Legos
January 10, 2016
The Lego Millennium Falcon set has more than 5100 pieces. It comes with an eighty page instruction book. You follow the instructions and build the model that is described in the book.
This is very different than the Legos I grew up with.
When I grew up Legos were either rectangular or square shaped and most were the same thickness.
Now if you want to build a slanted piece you buy one. Then you stacked rectangular pieces like stair-steps and imagined they sloped evenly.
You built things and then mostly had to tell other people what you'd built.
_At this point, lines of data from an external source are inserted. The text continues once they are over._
Formula, Space group, Case, Functional, Remark, Result
chalcopyrite AgAlTe2, -, "Sc-for-Ag substitution, 1 in every 10 substituted", PBEsol, -, ΔE_sub 0.32 eV
(100) La4BBrCl4 surface, C2/m, 8.6 Å thick film, r²SCAN, -, theoretical energy band gap 0.00 eV
D03 Fe3Ge, -, "Al-for-Fe substitution (next to 8 Fe), 1 in every 24 substituted", r²SCAN, -, ΔE_sub 0.59 eV
KAlS2 (potassium aluminum sulfide), C2, "neutral K vacancy defect, 32-atom host supercell", r²SCAN, -, average outward displacement of the defect's nearest neighbors -0.056 Å; maximum change in position of a host atom 0.249 Å
(010) BaCuSbSe3 surface, P21/m, 8.2 Å thick film, LDA, -, EA 3.39 eV
YSc2Te4 (yttrium scandium telluride), -, "(001) film, thickness: approx. 13 Å, indexing: ordered cell", PBEsol, -, unit cell dimension a 4.120 Å; unit-cell parameter b 15.67 Å; average nearest-neighbor distance 2.805 Å; height difference Δz between the highest and lowest atoms 12.27 Å
ordered Ba0.5Ca0.5, P4/nmm, -, HSE06, -, theoretical energy band gap 0.00 eV
GaAl3N2P2, Cm, "(010) surface, 8.6 Å film", r²SCAN, -, specific surface energy 0.38 J/m²
ordered BaIn3.5Al0.5, C222, "Pb-for-In substitution (site 1 of 5), 1 in every 21 substituted", HSE06, -, average DOS within approximately ±0.4 eV of the Fermi level 0.259 states/eV per atom
K3In2Br5 (potassium indium bromide), I4/mmm, -, HSE06, -, mean atomic volume 37.2 Å3/atom
Y3Fe4B4C3, I4/mmm, "F-for-B substitution (site 1 of 2), dopant: F, 12.5%", PBEsol, -, unit cell dimension a 3.463 Å; c-axis length 27.45 Å; mean nearest-neighbor distance dNN of the dopant site 2.163 Å; lattice volume change on a per-atom basis 2.912 %
Sr2CoVO6 (strontium cobalt vanadium oxide), Fm-3m, -, WC, -, theoretical energy band gap 0.22 eV
Y2PtSi (yttrium platinum silicide), Amm2, "(010) surface plane, 4.0 Å thick film", rev-vdW-DF2, -, EA 2.39 eV
CsFeI2Br, C2/m, -, SCAN+rVV10, -, maximum site-projected spin moment 3.421 μ_B
trigonal silver fulminate (AgNCO), R-3, "Hg-for-Ag substitution, 1 in every 6 substituted", r²SCAN, -, c-axis length 5.718 Å; mean dopant–neighbour distance over the 2 closest atoms 2.798 Å; lattice volume change on a per-atom basis -0.377 %
ZrMoO4, Cmmm, -, r²SCAN, -, unit cell dimension a 6.710 Å; unit-cell parameter b 6.742 Å; c-axis length 3.229 Å; density 5.711 g/cc; average nearest-neighbor distance 2.040 Å; smallest interatomic separation 2.018 Å
Sc2ZrN3 (scandium zirconium nitride), P-3m1, "(10-10) surface plane, 5.5 Å thick film", r²SCAN+SOC, -, average DOS within approximately ±0.2 eV of the Fermi level 0.252 states/eV per atom
TiMo2S3Se3, Cm, -, r²SCAN+D3(BJ), -, theoretical energy band gap 0.16 eV
LaPtAs, -, "(110) film, about 7 Å thick (on the ordered crystal's own axes)", PBEsol, -, EA 3.57 eV
Y3Sc2In2N7 (yttrium scandium indium nitride), R3m, "Ti-for-Y substitution (site 1 of 3), 1 in every 9 substituted", MACE-MPA-0 (machine-learned potential), -, ΔE_sub 0.40 eV
ordered In0.2Ga0.8N, Imm2, "C-for-N substitution (next to 2 Ga and 2 In), 1 in every 15 substituted", MACE-MPA-0 (machine-learned potential), -, ΔE_sub 2.27 eV
NiAlNO, P4/nmm, "(101) surface, 9.4 Å film", PBEsol, -, valence band maximum below the vacuum level 4.32 eV
ordered InCl0.25I0.75, Cmmm, "neutral In vacancy defect (next to 2 Cl and 4 I), 32-atom host supercell", r²SCAN, doubtful: the cell's symmetry or starting geometry may have kept it from a lower structure, average outward displacement of the defect's nearest neighbors 0.148 Å; maximum change in position of a host atom 0.484 Å
Pd3NiSi4, Pm, "Ga substituting for Si (site 2 of 4), 1 in 16", LDA, doubtful: it includes the strain energy of another functional's geometry, ΔE_sub -0.15 eV
GaAl7N7As, Pm, -, r²SCAN, -, theoretical energy gap between occupied and unoccupied states 0.158 eV
TiSi2 (titanium silicide), C2/c, "Nb-for-Ti substitution, 1 in every 10 substituted", vdW-DF-cx, doubtful: it includes the strain energy of another functional's geometry, ΔE_sub 0.45 eV
Au-Zn-In compound Au2Zn2In, I4/mmm, -, r²SCAN+D3(BJ)+SOC, doubtful: it includes the strain energy of another functional's geometry, formation energy from the elements -0.18 eV per atom
Hf5NbRh4, P4/mmm, "(110) surface, 9.3 Å film", r²SCAN+SOC, -, average DOS within approximately ±0.2 eV of the Fermi level 0.729 states/eV per atom
alpha-CuP2O4H4, -, "Si-for-P substitution, dopant: Si, 12.5%", r²SCAN+D3(BJ), -, unit cell dimension a 7.039 Å; unit-cell parameter b 5.275 Å; c-axis length 6.131 Å; mean dopant–neighbour distance over the 4 closest atoms 1.558 Å; lattice volume change on a per-atom basis -0.481 %
InSbSe2, R-3m, "P substituting for Se, 1 in 14", LDA, -, theoretical energy gap between occupied and unoccupied states 0.000 eV
Y-Pd-Ni-In compound YPdNiIn, F-43m, "(110) surface plane, 4.6 Å thick film", HSEsol+SOC, -, theoretical energy band gap 0.00 eV
InGa2Al3Sb6, Cm, "Si substituting for Ga (site 2 of 2), 1 in 6", r²SCAN, doubtful, ΔE_sub 1.42 eV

First-principles data

Formula & Symmetry & System & Theory & Remark & Result \\
\hline
CuPt2Zn & P4/mmm & cadmium substitutional on zinc (CdZn), on 1 of 8 sublattice sites & HSE06 hybrid DFT & doubtful: the average over energy may be far from the value at the Fermi level itself, and can even change the other way & electronic DOS in a window of about ±0.4 eV centered on the Fermi energy 0.288 states/eV per atom \\
HfPd2Ag & P4/mmm & neutral Ag-on-Hf antisite, 32-atom cell & r2SCAN+D3(BJ)-ATM+SOC & - & electronic DOS in a window of about ±0.4 eV centered on the Fermi energy 0.316 states/eV per atom \\
Ni6Pt5V & Immm & - & HISS & - & electronic DOS in a window of about ±0.4 eV centered on the Fermi energy 0.659 states/eV per atom \\
Al5In & P4/mmm & neutral indium-on-aluminum antisite (InAl) (site 3 of 3), 54-site supercell & r2SCAN meta-GGA & doubtful & electronic DOS in a window of about ±0.4 eV centered on the Fermi energy 0.369 states/eV per atom \\
CoCrNb & Amm2 & - & HSE06 hybrid DFT & - & electronic DOS in a window of about ±0.4 eV centered on the Fermi energy 0.762 states/eV per atom \\
C3Cr2Y2 & C2/m & - & r2SCAN+rVV10 & - & electronic DOS in a window of about ±0.4 eV centered on the Fermi energy 0.574 states/eV per atom \\
S3Se2TaTeZr2 & Cm & - & vdW-DF3-opt1 & - & electronic DOS in a window of about ±0.4 eV centered on the Fermi energy 0.400 states/eV per atom; formation energy referenced to the Cm phases of Zr2TaSe5Te and Zr2TaS5Te -3.542 meV per atom \\
BiIn2Pt9 & P4/mmm & - & DFT (PBEsol) & - & electronic DOS in a window of about ±0.4 eV centered on the Fermi energy 0.496 states/eV per atom \\
CNZr6 & P-31c & neutral nitrogen self-interstitial (N_i), 32-site supercell & r2SCAN meta-GGA & - & electronic DOS in a window of about ±0.4 eV centered on the Fermi energy 0.800 states/eV per atom \\
HfTaGe & I4/mmm & Zr substituting for Hf, 10% Zr & optB88-vdW & - & electronic DOS in a window of about ±0.4 eV centered on the Fermi energy 0.487 states/eV per atom \\
Hf2S3Se3Ta & - & two-dimensional crystal & r2SCAN meta-GGA & - & electronic DOS in a window of about ±0.4 eV centered on the Fermi energy 0.406 states/eV per atom \\
CuF3Rb & I4/mcm & - & TASK & - & electronic DOS in a window of about ±0.4 eV centered on the Fermi energy 0.285 states/eV per atom \\
Cu4GaY & Cmmm & zinc substitutional on gallium (ZnGa), on 1 of 6 sublattice sites & r2SCAN+D3(BJ)-ATM & - & electronic DOS in a window of about ±0.4 eV centered on the Fermi energy 0.466 states/eV per atom \\
InNb & I4/mmm & - & HSE06 hybrid DFT & - & electronic DOS in a window of about ±0.4 eV centered on the Fermi energy 0.512 states/eV per atom \\
Al3B2Ru4 & P4/mmm & gallium substitutional on aluminum (GaAl) (next to 2 Al, 4 B and 8 Ru), on 1 of 12 sublattice sites & DFT (PBEsol) & - & electronic DOS in a window of about ±0.4 eV centered on the Fermi energy 0.305 states/eV per atom \\
NbSSe & Cm & - & HSE06+D3(BJ) & - & electronic DOS in a window of about ±0.4 eV centered on the Fermi energy 0.624 states/eV per atom \\
Ca2Ga4InPt3 & P-4m2 & neutral vacant platinum site (VPt) (8-fold site), 30-site supercell & r2SCAN+SOC & - & electronic DOS in a window of about ±0.4 eV centered on the Fermi energy 0.432 states/eV per atom \\
NiAs-type STi & - & tantalum substitutional on titanium (TaTi), on 1 of 18 sublattice sites & HSE06 hybrid DFT & - & electronic DOS in a window of about ±0.4 eV centered on the Fermi energy 0.420 states/eV per atom \\
NSnZr3 & Cmcm & carbon substitutional on nitrogen (CN), on 1 of 6 sublattice sites & WC & - & electronic DOS in a window of about ±0.4 eV centered on the Fermi energy 0.517 states/eV per atom \\
Al3CoNiPt & P4/mmm & silver substitutional on platinum (AgPt), on 1 of 8 sublattice sites & DFT (PBEsol) & - & electronic DOS in a window of about ±0.4 eV centered on the Fermi energy 0.446 states/eV per atom \\
Mn & Fm-3m & - & DFT (PBEsol) & - & electronic DOS in a window of about ±0.4 eV centered on the Fermi energy 1.440 states/eV per atom \\
PdScSi & P31m & - & r2SCAN meta-GGA & - & electronic DOS in a window of about ±0.4 eV centered on the Fermi energy 0.494 states/eV per atom \\
OZr2 & P-3m1 & neutral vacant oxygen site (VO), 27-site supercell & HSE06 hybrid DFT & - & electronic DOS in a window of about ±0.4 eV centered on the Fermi energy 0.301 states/eV per atom \\
P7Ru12Sc2 & P-6 & sulfur substitutional on phosphorus (SP) (7-fold site), on 1 of 14 sublattice sites & r2SCAN+D3(BJ) & - & electronic DOS in a window of about ±0.4 eV centered on the Fermi energy 0.435 states/eV per atom \\
Ca3Pt6PdB2 & C2/m & - & HISS & - & electronic DOS in a window of about ±0.4 eV centered on the Fermi energy 0.173 states/eV per atom \\
Hf3N7Ti4 & I4mm & zirconium substitutional on titanium (ZrTi) (site 4 of 4), Zr doping level: 25% & r2SCAN meta-GGA & - & electronic DOS in a window of about ±0.4 eV centered on the Fermi energy 0.359 states/eV per atom \\
AuSr2Zn3 & Fmmm & neutral gold self-interstitial (Au_i), 36-site supercell & HSE06 hybrid DFT & - & electronic DOS in a window of about ±0.4 eV centered on the Fermi energy 0.526 states/eV per atom \\
CaPd3Sb4Sr2 & C222 & lithium substitutional on palladium (LiPd) (8-fold site), on 1 of 9 sublattice sites & r2SCAN-L & - & electronic DOS in a window of about ±0.4 eV centered on the Fermi energy 0.430 states/eV per atom \\
P2SbTi5 & I4/mcm & chlorine substitutional on phosphorus (ClP), Cl doping level: 25% & rMS-RPBEl & - & electronic DOS in a window of about ±0.4 eV centered on the Fermi energy 0.577 states/eV per atom \\
B2 RuAl & Pm-3m & - & MS-PBEl & - & electronic DOS in a window of about ±0.4 eV centered on the Fermi energy 0.745 states/eV per atom \\
CoMoP2 & P63/mmc & neutral Co-on-P antisite, 32-atom cell & r2SCAN meta-GGA & - & electronic DOS in a window of about ±0.4 eV centered on the Fermi energy 0.410 states/eV per atom; DOS spin polarization near EF -4.81 %; total magnetic moment per cell 3.517 μ_B; largest single-site spin moment (m_max) 2.149 μ_B \\
Fe4Ga4Y3 & I-42m & - & r2SCAN meta-GGA & - & electronic DOS in a window of about ±0.4 eV centered on the Fermi energy 0.729 states/eV per atom; DOS spin polarization near EF -7.87 %; largest single-site spin moment (m_max) 2.468 μ_B \\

They'd tip their heads and sort of get what you were talking about and say "oh, I see, it's a ..." and repeat whatever you'd told them it was.
Once you'd built your creation, you'd admire it a little, play with it a little, and then take off some major component of it and modify it and make it better. You'd admire it a little more and then take it apart and put the individual blocks back in a box where you could start all over and build something else.
When I was a kid, no piece had a canonical place in the finished model. There was no windshield piece or hinged door that opened. They were all rectangles or squares and their color wasn't that important.
I look at the learning software we give kids to play with. We give them flashcards or models. We don't give them Legos. And I don't mean Millennium Falcon Legos, I mean the old fashioned kind. The set with the ordinary blocks that required and encouraged imagination.
Those are the blocks a child can build a curious and creative life with.